SPEND SPEND SPEND (3 April 1936 – 11 April 2015)

Viv Nicholson... Famous Pools Winner. That’s me. People have never forgotten it. That’s who I am to a lot of people. It was big news back then though. Who’d have thought, me Viv Nicholson a Cas las from Castleford, in the papers, dressed to the nines and money to burn.

We’d struggled back then. Keith, I, and the kids just about got by on 7 pounds a week. We borrowed that 5 bob from my mam to put on the pools. It was only the third time we’d put money on and when I heard those score draws I remember thinking, well, at least we can pay that back now. It didn’t sink in straight away. We’d hit the jackpot

4 million it was, in today’s money. It caused an uproar. It wasn’t like today with lottery winners every week and all your reality TV stars in the papers. People like me didn’t hit the big time, but there I was!

All my life I’d had nothing. You know, I’d been working since I was 12 to bring money home when dad was on the sick, and suddenly me, Viv Nicholson, a miner’s daughter brought up on a pittance, could have it all and that is what I vowed to do.

In 1961 our win was the biggest ever and all eyes were on me when they asked me what I would do with it and I came out with those three little words… “Spend, Spend, Spend!“.

Until that win, everything I’d got had a hole in it. Straight off I bought 7 outfits and 7 pairs of shoes to match, then it was back to the cobbles in a Cadillac. I didn’t even have a license but so what! The people of Castleford lined the streets and the press was all over us. Then the parties started. It was the sixties, we were just kids and they were wild times. With all that money landing in our laps, it suddenly seemed there were no limits. We traveled like we’d always dreamt of doing. Booze, big cars, big spending, big headlines. We were never out of the papers back then.

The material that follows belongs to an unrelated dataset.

{"title": "Electromigration barriers: the Si adatom on RhSi(001)", "crystal": {"formula": "RhSi", "structure": "MnP type", "space group": "Pnma (62)", "r²SCAN conventional cell's edges in Å, and its angles": [5.544, 3.09, 6.379, 90.0, 90.0, 90.0]}, "face": "An ideal cut, bare and relaxed, with no search for a reconstruction or segregation. It has Si outermost. Of this plane's 4 cuts it's the lowest in r²SCAN, at the exact composition. Those cuts are all between whole layers. A face with only part of its top layer wasn't among them, and can be lower.", "method": "Plane-wave PAW DFT, in a periodic slab of 72 atoms, 8.6 Å thick, with its lowest layers held, about 15 Å of vacuum and a dipole correction, at the perfect crystal's lattice at 0 K, with no spin–orbit coupling or zero-point energy. The learned potential PET-MAD proposed the starting structures, and gives none of the values. Structures and vibrations are r²SCAN's, without spin, with 0.25 eV of Gaussian smearing and k-points about 0.19 Å⁻¹ apart. Energies are single points on an interpolated mesh that is twice as fine, extrapolated from 0.15 eV of smearing to none, each with a search for lower electronic and magnetic states at 0.29 Å⁻¹. PBEsol and RPBE take those structures, scaled to their own volumes of the crystal. The smooth cutoff's middle is 450 eV in r²SCAN and 360 eV in the others.", "lab_check": "This method missed its lab check. The main method differed from 11 measured barriers of a metal's own adatom, on faces of Al, Cu, Ir, Rh and W, by 22% on average (9 too high), and gave no value for 1 more. Our limit for passing is 20%. Vacancies, formation energies and compounds' faces are unchecked.", "our_tests": "In r²SCAN, on pure metals, wider and thicker slabs moved 7 barriers by 7% on average (0.23 eV at most), and their activation energies by 3% (0.15 eV). Denser k-points moved both by under 1% on average, and δD's prefactor by up to twofold. Compounds' faces weren't tested so. A further search from another seed, which also allowed wider forms, found a form or route over 0.03 eV lower, or a new direction, for 19 of 421 defects on faces (5%). Those were redone, or say so.", "about": "As this defect travels it carries 1 Si atom with it. A migration barrier is the highest saddle of the lowest route found on which the defect advances without end, over the lowest form that has the same atoms, which needn't lie on that route. How much it carries depends on its number too, so the activation energy adds its formation energy, with atoms taken from or given to the bulk. That is an effective energy at 300 °C, with the chemical potentials that the bulk's single defects set at the exact composition. δD is its number per area in equilibrium, with its vibrations' entropy, times its diffusion coefficient and an atom's volume, on a terrace with no steps or thermal expansion. Neither δD nor the activation energy is given where it forms for under 0.15 eV, since the face would then not stay as it was cut. Rates are from classical harmonic transition-state theory, with the forms in equilibrium with each other, and are poor for barriers under about 0.15 eV. All methods use r²SCAN's vibrations of all the free atoms. Diffusion is that of a walk on the listed hops, with the limiting hop's prefactor for the minor ones. Its count of parallel paths can be threefold off. The temperatures stand for a working chip, an accelerated test and the hottest step in making its wiring, at zero pressure. The current's force isn't calculated here. Lengths are in Å, volumes in Å³, charges in e and moments in μB. Bader charges are rough, and are left out where the program found their basins unstable. In r²SCAN the Si adatom on (001) rests as Si vacancy and 2 × Si adatom, which is 0.13 eV lower, and its barrier counts from there.", "search": {"about": "The potential tried the extra atom's hops, alone and in exchange with a neighbour. The defect could have at most two further misplaced atoms or empty sites, within about 5 Å, and no deeper than 1.6 Å. It sought no saddle over 7 eV. r²SCAN screened the likely hops by single points, and refined the lowest routes by climbing-image elastic bands.", "on the potential": {"forms": 22, "elastic bands": 581}, "in r²SCAN": {"single points": 27, "relaxations": 9, "elastic bands": 11}}, "effective formation energy of its lowest form, eV": {"r²SCAN": -0.37, "PBEsol": -0.2, "RPBE": -0.25, "spread": "0.16 eV, or 60% of their mean size"}, "supercell": [[9.2694, -5.5444, 0.0], [9.2694, 5.5444, 0.0], [0.0, 0.0, 24.0]], "top layers of the clean face, in r²SCAN": {"Si": {"mean Bader charge": 0.73}, "Rh": {"mean Bader charge": -0.87}}, "forms, with energies over each method's lowest": [{"form": 1, "energy, eV": {"r²SCAN": 0.0, "PBEsol": 0.0, "RPBE": 0.0}, "in r²SCAN": {"parts": [{"part": "Si vacancy", "site's depth under the top": 0.0, "neighbours": {"Si": "1 at 2.23", "Rh": "2 at 2.35, 2 at 2.37"}, "neighbours in the perfect cell": {"Rh": "4 at 2.36"}, "neighbours' mean Bader charges": {"Si": 0.68, "Rh": -0.87}}, {"part": "Si adatom", "height over the top": 0.3, "straight beneath": "no atom", "neighbours": {"Si": "1 at 2.26, 1 at 2.66", "Rh": "2 at 2.42, 2 at 2.66"}, "Bader charge": 0.43}, {"part": "Si adatom", "height over the top": 0.16, "straight beneath": "no atom", "neighbours": {"Rh": "2 at 2.36, 2 at 2.45", "Si": "1 at 2.59"}, "Bader charge": 0.68}], "the parts' distances from each other": [3.16, 2.23, 5.37], "structure": {"elements, in order": "Si18Rh12Si19Rh24", "positions": [[10.0419, -1.0189, 6.5], [10.0419, -3.7912, 8.9638], [11.5868, -1.7532, 9.6893], [13.1317, -1.0189, 6.5], [3.8623, 1.7532, 8.9638], [14.6766, -1.7532, 9.6893], [16.2215, -1.0189, 6.5], [6.9521, 1.7532, 8.9638], [8.497, 3.7912, 9.6893], [10.0419, 4.5255, 6.5], [10.0419, 1.7532, 8.9638], [11.5868, 3.7912, 9.6893], [3.8623, -1.0189, 6.5], [13.1317, 1.7532, 8.9638], [5.4072, -1.7532, 9.6893], [6.9521, -1.0189, 6.5], [6.9521, -3.7912, 8.9638], [8.497, -1.7532, 9.6893], [11.5868, -2.7607, 7.4292], [2.3174, 0.0115, 8.0346], [5.4072, 2.7837, 7.4292], [5.4072, 0.0115, 8.0346], [8.497, 2.7837, 7.4292], [8.497, 0.0115, 8.0346], [11.5868, 2.7837, 7.4292], [11.5868, 0.0115, 8.0346], [5.4072, -2.7607, 7.4292], [14.6766, 0.0115, 8.0346], [8.497, -2.7607, 7.4292], [17.7664, 0.0115, 8.0346], [2.3005, 1.0287, 12.1561], [10.0417, -0.9961, 12.7885], [10.0418, -7.0978, 15.4223], [5.3997, 1.0167, 12.1545], [13.0726, -1.0538, 12.8896], [3.8222, 1.5465, 15.11], [8.481, 1.0335, 12.1378], [16.2462, -1.0449, 12.8633], [6.8922, 1.5884, 15.1225], [11.6028, 1.0336, 12.1379], [10.0416, 4.4894, 12.8131], [10.042, 1.7347, 15.276], [14.6841, 1.0166, 12.1547], [3.8371, -1.0447, 12.8632], [13.1915, 1.5883, 15.1226], [8.5136, -4.5156, 12.1561], [7.0115, -1.0534, 12.8898], [6.9916, -3.9974, 15.1103], [0.7725, 3.8176, 15.2748], [0.7724, -0.0262, 10.6048], [10.0419, -2.7928, 11.2083], [11.5917, -2.7267, 13.8103], [2.2863, -0.0175, 14.3301], [3.858, -0.0266, 10.6271], [13.1121, -2.805, 11.1947], [5.33, 2.7645, 13.7913], [5.3973, -0.0419, 14.3126], [6.9433, -0.0295, 10.6384], [6.942, 2.7426, 11.1862], [8.3654, 2.7699, 13.751], [8.5687, 0.0323, 14.4285], [10.0421, -0.017, 10.6081], [10.042, 2.7444, 11.2098], [11.7187, 2.7699, 13.7514], [11.5154, 0.0319, 14.4278], [13.1406, -0.0295, 10.6385], [13.1418, 2.7427, 11.1862], [5.484, -2.7795, 13.7911], [14.6865, -0.0418, 14.3129], [16.2257, -0.0267, 10.6272], [6.9715, -2.8049, 11.1949], [8.4919, -2.7266, 13.8105], [17.7967, -0.0176, 14.3299]]}}}, {"form": 2, "energy, eV": {"r²SCAN": 0.13, "PBEsol": 0.08, "RPBE": 0.1}, "in r²SCAN": {"parts": [{"part": "Si adatom", "height over the top": 0.32, "straight beneath": "no atom", "neighbours": {"Si": "1 at 2.32, 1 at 2.71", "Rh": "2 at 2.46, 2 at 2.51"}}]}}, {"form": 3, "energy, eV": {"r²SCAN": 0.24, "PBEsol": 0.15, "RPBE": 0.18}, "in r²SCAN": {"parts": [{"part": "Si adatom", "height over the top": 0.34, "straight beneath": "no atom", "neighbours": {"Si": "1 at 2.29, 1 at 2.80", "Rh": "1 at 2.43, 1 at 2.46, 1 at 2.48, 1 at 2.50"}}]}}, {"form": 4, "energy, eV": {"r²SCAN": 0.54, "PBEsol": 0.55, "RPBE": 0.46}, "in r²SCAN": {"parts": [{"part": "Si vacancy", "site's depth under the top": 0.0}, {"part": "Si adatom", "height over the top": 0.34, "straight beneath": "no atom", "neighbours": {"Si": "1 at 2.28, 1 at 2.72", "Rh": "1 at 2.41, 1 at 2.49, 1 at 2.51, 1 at 2.57"}}, {"part": "Si adatom", "height over the top": 0.17, "straight beneath": "no atom", "neighbours": {"Rh": "2 at 2.35, 1 at 2.43, 1 at 2.54", "Si": "1 at 2.62"}}], "the parts' distances from each other": [3.88, 2.13, 3.25]}}, {"form": 5, "energy, eV": {"r²SCAN": 0.68, "PBEsol": 0.8, "RPBE": 0.58}, "in r²SCAN": {"parts": [{"part": "Si vacancy", "site's depth under the top": 0.0}, {"part": "Si adatom", "height over the top": 0.28, "straight beneath": "no atom", "neighbours": {"Si": "1 at 2.36, 1 at 2.74", "Rh": "1 at 2.39, 2 at 2.50, 1 at 2.62"}}, {"part": "Si adatom", "height over the top": 0.28, "straight beneath": "no atom", "neighbours": {"Si": "1 at 2.36, 1 at 2.74", "Rh": "1 at 2.39, 2 at 2.50, 1 at 2.62"}}], "dumbbell": "Si and Si share Si's site, 2.36 Å apart.", "the parts' distances from each other": [2.03, 3.75, 3.21], "other atoms far off any site, with that distance": [["Si", 1.79]]}}, {"form": 6, "energy, eV": {"r²SCAN": 0.75, "PBEsol": 0.72, "RPBE": 0.62}, "in r²SCAN": {"parts": [{"part": "Si adatom", "height over the top": 0.89, "straight beneath": "Si, 6.3 down", "neighbours": {"Si": "1 at 2.37, 1 at 2.38", "Rh": "1 at 2.48, 1 at 2.50"}}]}}, {"form": 7, "energy, eV": {"r²SCAN": 0.8, "PBEsol": 0.76, "RPBE": 0.66}, "in r²SCAN": {"parts": [{"part": "Si adatom", "height over the top": 0.92, "straight beneath": "Si, 6.4 down", "neighbours": {"Si": "1 at 2.36, 1 at 2.39", "Rh": "1 at 2.43, 1 at 2.51"}}], "other atoms far off any site, with that distance": [["Si", 0.64]]}}], "hops, with energies likewise": [{"hop": 1, "from form": 3, "to form": 2, "moves": ["Si goes 0.52 Å", "Si goes 0.51 Å", "Rh goes 0.45 Å", "Rh goes 0.44 Å"], "saddle, eV": {"r²SCAN": 0.31, "PBEsol": 0.25, "RPBE": 0.25}}, {"hop": 2, "from form": 2, "to form": 1, "moves": ["Si goes 1.97 Å, from Si's site to off the sites"], "saddle, eV": {"r²SCAN": 0.72, "PBEsol": 0.68, "RPBE": 0.63}}, {"hop": 3, "from form": 4, "to form": 5, "moves": ["Si goes 1.6 Å, from Si's site to off the sites"], "saddle, eV": {"r²SCAN": 0.83, "PBEsol": 0.81, "RPBE": 0.7}}, {"hop": 4, "from form": 6, "to form": 7, "moves": ["Si goes 0.69 Å"], "saddle, eV": {"r²SCAN": 0.97, "PBEsol": 0.91, "RPBE": 0.81}}, {"hop": 5, "from form": 3, "to form": 6, "moves": ["Si goes 1.57 Å"], "saddle, eV": {"r²SCAN": 0.97, "PBEsol": 0.85, "RPBE": 0.8}}, {"hop": 6, "from form": 3, "to form": 7, "moves": ["Si goes 1.59 Å"], "saddle, eV": {"r²SCAN": 0.97,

It seemed like we had it all but it wasn’t a bed of roses. A lot of people turned their backs on us. We didn’t quite fit in anywhere but worse than that was the money, the drinking, and the partying came between me and Keith. We had some fantastic times together. The best of times but, looking back, we’d never been closer than when we were skint and splitting a packet of fags. He was the love of my life.

Just 4 years after that Littlewoods win, I lost him. Keith was killed at the wheel of his Jag aged just 27. Without him, I was a lost soul.

The tax man took what was left of the money and in the years that followed I almost went under… but somehow I bounced back. Three more husbands, singing for my supper in the clubs, and a battle with booze later I’m back here in Castleford waiting for pension day. There’s been a West End musical, The best-selling novel, and a film play for today made about my life. Talk about highs and lows! The musical has been a hit and I’ve made some great friends through the theatre. Just like me, it’s coming home for a run at Castleford theatre so maybe I’ll be the talk of the town again. Not bad for a pensioner, eh?